## What is being asked
All the entries that follow are to be returned exactly.

Stored items
───
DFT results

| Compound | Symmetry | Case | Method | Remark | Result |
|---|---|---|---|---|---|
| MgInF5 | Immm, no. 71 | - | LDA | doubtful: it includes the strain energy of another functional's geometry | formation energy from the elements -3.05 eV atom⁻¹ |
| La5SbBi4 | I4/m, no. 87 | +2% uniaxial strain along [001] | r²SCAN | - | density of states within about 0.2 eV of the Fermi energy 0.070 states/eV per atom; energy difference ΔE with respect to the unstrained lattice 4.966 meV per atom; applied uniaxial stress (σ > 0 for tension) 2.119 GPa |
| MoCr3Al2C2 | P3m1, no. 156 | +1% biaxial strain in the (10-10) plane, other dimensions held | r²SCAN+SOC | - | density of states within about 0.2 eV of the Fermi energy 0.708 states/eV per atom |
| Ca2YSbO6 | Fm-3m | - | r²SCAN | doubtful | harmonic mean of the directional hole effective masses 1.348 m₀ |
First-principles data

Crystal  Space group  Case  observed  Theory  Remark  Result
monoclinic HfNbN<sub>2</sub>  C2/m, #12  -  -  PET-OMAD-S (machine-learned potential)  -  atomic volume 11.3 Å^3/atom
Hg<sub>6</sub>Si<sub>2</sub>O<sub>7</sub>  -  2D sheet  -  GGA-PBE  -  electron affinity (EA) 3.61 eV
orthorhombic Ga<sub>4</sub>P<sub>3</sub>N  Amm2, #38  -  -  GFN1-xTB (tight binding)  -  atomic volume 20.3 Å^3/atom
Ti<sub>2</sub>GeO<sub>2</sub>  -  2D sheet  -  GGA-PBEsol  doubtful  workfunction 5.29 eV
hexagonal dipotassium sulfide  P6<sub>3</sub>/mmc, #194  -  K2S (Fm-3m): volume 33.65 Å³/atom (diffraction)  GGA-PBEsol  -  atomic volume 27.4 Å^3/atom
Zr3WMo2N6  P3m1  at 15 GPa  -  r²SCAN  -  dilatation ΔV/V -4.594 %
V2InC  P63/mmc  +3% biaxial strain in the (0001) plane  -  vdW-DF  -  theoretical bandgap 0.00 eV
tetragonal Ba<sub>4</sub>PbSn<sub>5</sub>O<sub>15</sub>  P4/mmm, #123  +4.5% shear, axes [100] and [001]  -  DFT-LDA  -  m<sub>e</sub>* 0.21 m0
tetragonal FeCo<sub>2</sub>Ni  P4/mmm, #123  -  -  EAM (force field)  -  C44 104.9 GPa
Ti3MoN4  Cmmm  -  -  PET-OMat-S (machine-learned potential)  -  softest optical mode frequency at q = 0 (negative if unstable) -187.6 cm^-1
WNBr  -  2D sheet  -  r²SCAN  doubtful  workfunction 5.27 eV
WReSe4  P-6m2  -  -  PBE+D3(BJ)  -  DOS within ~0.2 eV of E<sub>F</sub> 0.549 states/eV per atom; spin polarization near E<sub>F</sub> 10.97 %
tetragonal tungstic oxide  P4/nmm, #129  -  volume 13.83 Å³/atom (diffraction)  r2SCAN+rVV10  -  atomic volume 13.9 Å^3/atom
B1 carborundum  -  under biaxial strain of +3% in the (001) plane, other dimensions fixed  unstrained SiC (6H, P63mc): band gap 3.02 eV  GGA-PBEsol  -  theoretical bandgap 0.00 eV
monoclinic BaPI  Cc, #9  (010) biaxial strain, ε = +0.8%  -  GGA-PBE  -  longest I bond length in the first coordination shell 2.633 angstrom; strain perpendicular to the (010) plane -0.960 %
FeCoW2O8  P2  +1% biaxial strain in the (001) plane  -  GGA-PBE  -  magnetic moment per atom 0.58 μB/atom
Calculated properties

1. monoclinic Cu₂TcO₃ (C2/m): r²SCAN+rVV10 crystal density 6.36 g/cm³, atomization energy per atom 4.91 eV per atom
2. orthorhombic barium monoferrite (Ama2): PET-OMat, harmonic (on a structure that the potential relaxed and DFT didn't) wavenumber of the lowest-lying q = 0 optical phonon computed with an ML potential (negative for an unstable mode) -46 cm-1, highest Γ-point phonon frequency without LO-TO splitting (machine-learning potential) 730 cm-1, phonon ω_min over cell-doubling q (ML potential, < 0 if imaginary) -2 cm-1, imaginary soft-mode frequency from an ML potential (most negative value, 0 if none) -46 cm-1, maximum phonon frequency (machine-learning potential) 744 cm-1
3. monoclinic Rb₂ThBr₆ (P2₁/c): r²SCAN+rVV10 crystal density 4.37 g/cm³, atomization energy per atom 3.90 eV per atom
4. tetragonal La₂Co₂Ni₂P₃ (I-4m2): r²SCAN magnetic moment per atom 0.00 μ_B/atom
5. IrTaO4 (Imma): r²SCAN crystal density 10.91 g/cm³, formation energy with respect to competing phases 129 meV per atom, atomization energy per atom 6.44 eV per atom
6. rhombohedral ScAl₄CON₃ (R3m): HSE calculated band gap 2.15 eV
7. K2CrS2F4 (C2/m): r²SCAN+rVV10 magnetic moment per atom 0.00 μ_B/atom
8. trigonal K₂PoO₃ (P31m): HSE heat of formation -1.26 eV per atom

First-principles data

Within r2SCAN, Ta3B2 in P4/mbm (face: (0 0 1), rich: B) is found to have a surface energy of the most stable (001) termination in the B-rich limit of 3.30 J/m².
───
## The completed task
DFT results

| Compound | Symmetry | Case | Method | Remark | Result |
|---|---|---|---|---|---|
| MgInF5 | Immm, no. 71 | - | LDA | doubtful: it includes the strain energy of another functional's geometry | formation energy from the elements -3.05 eV atom⁻¹ |
| La5SbBi4 | I4/m, no. 87 | +2% uniaxial strain along [001] | r²SCAN | - | density of states within about 0.2 eV of the Fermi energy 0.070 states/eV per atom; energy difference ΔE with respect to the unstrained lattice 4.966 meV per atom; applied uniaxial stress (σ > 0 for tension) 2.119 GPa |
| MoCr3Al2C2 | P3m1, no. 156 | +1% biaxial strain in the (10-10) plane, other dimensions held | r²SCAN+SOC | - | density of states within about 0.2 eV of the Fermi energy 0.708 states/eV per atom |
| Ca2YSbO6 | Fm-3m | - | r²SCAN | doubtful | harmonic mean of the directional hole effective masses 1.348 m₀ |
First-principles data

Crystal  Space group  Case  observed  Theory  Remark  Result
monoclinic HfNbN<sub>2</sub>  C2/m, #12  -  -  PET-OMAD-S (machine-learned potential)  -  atomic volume 11.3 Å^3/atom
Hg<sub>6</sub>Si<sub>2</sub>O<sub>7</sub>  -  2D sheet  -  GGA-PBE  -  electron affinity (EA) 3.61 eV
orthorhombic Ga<sub>4</sub>P<sub>3</sub>N  Amm2, #38  -  -  GFN1-xTB (tight binding)  -  atomic volume 20.3 Å^3/atom
Ti<sub>2</sub>GeO<sub>2</sub>  -  2D sheet  -  GGA-PBEsol  doubtful  workfunction 5.29 eV
hexagonal dipotassium sulfide  P6<sub>3</sub>/mmc, #194  -  K2S (Fm-3m): volume 33.65 Å³/atom (diffraction)  GGA-PBEsol  -  atomic volume 27.4 Å^3/atom
Zr3WMo2N6  P3m1  at 15 GPa  -  r²SCAN  -  dilatation ΔV/V -4.594 %
V2InC  P63/mmc  +3% biaxial strain in the (0001) plane  -  vdW-DF  -  theoretical bandgap 0.00 eV
tetragonal Ba<sub>4</sub>PbSn<sub>5</sub>O<sub>15</sub>  P4/mmm, #123  +4.5% shear, axes [100] and [001]  -  DFT-LDA  -  m<sub>e</sub>* 0.21 m0
tetragonal FeCo<sub>2</sub>Ni  P4/mmm, #123  -  -  EAM (force field)  -  C44 104.9 GPa
Ti3MoN4  Cmmm  -  -  PET-OMat-S (machine-learned potential)  -  softest optical mode frequency at q = 0 (negative if unstable) -187.6 cm^-1
WNBr  -  2D sheet  -  r²SCAN  doubtful  workfunction 5.27 eV
WReSe4  P-6m2  -  -  PBE+D3(BJ)  -  DOS within ~0.2 eV of E<sub>F</sub> 0.549 states/eV per atom; spin polarization near E<sub>F</sub> 10.97 %
tetragonal tungstic oxide  P4/nmm, #129  -  volume 13.83 Å³/atom (diffraction)  r2SCAN+rVV10  -  atomic volume 13.9 Å^3/atom
B1 carborundum  -  under biaxial strain of +3% in the (001) plane, other dimensions fixed  unstrained SiC (6H, P63mc): band gap 3.02 eV  GGA-PBEsol  -  theoretical bandgap 0.00 eV
monoclinic BaPI  Cc, #9  (010) biaxial strain, ε = +0.8%  -  GGA-PBE  -  longest I bond length in the first coordination shell 2.633 angstrom; strain perpendicular to the (010) plane -0.960 %
FeCoW2O8  P2  +1% biaxial strain in the (001) plane  -  GGA-PBE  -  magnetic moment per atom 0.58 μB/atom
Calculated properties

1. monoclinic Cu₂TcO₃ (C2/m): r²SCAN+rVV10 crystal density 6.36 g/cm³, atomization energy per atom 4.91 eV per atom
2. orthorhombic barium monoferrite (Ama2): PET-OMat, harmonic (on a structure that the potential relaxed and DFT didn't) wavenumber of the lowest-lying q = 0 optical phonon computed with an ML potential (negative for an unstable mode) -46 cm-1, highest Γ-point phonon frequency without LO-TO splitting (machine-learning potential) 730 cm-1, phonon ω_min over cell-doubling q (ML potential, < 0 if imaginary) -2 cm-1, imaginary soft-mode frequency from an ML potential (most negative value, 0 if none) -46 cm-1, maximum phonon frequency (machine-learning potential) 744 cm-1
3. monoclinic Rb₂ThBr₆ (P2₁/c): r²SCAN+rVV10 crystal density 4.37 g/cm³, atomization energy per atom 3.90 eV per atom
4. tetragonal La₂Co₂Ni₂P₃ (I-4m2): r²SCAN magnetic moment per atom 0.00 μ_B/atom
5. IrTaO4 (Imma): r²SCAN crystal density 10.91 g/cm³, formation energy with respect to competing phases 129 meV per atom, atomization energy per atom 6.44 eV per atom
6. rhombohedral ScAl₄CON₃ (R3m): HSE calculated band gap 2.15 eV
7. K2CrS2F4 (C2/m): r²SCAN+rVV10 magnetic moment per atom 0.00 μ_B/atom
8. trigonal K₂PoO₃ (P31m): HSE heat of formation -1.26 eV per atom

First-principles data

Within r2SCAN, Ta3B2 in P4/mbm (face: (0 0 1), rich: B) is found to have a surface energy of the most stable (001) termination in the B-rich limit of 3.30 J/m².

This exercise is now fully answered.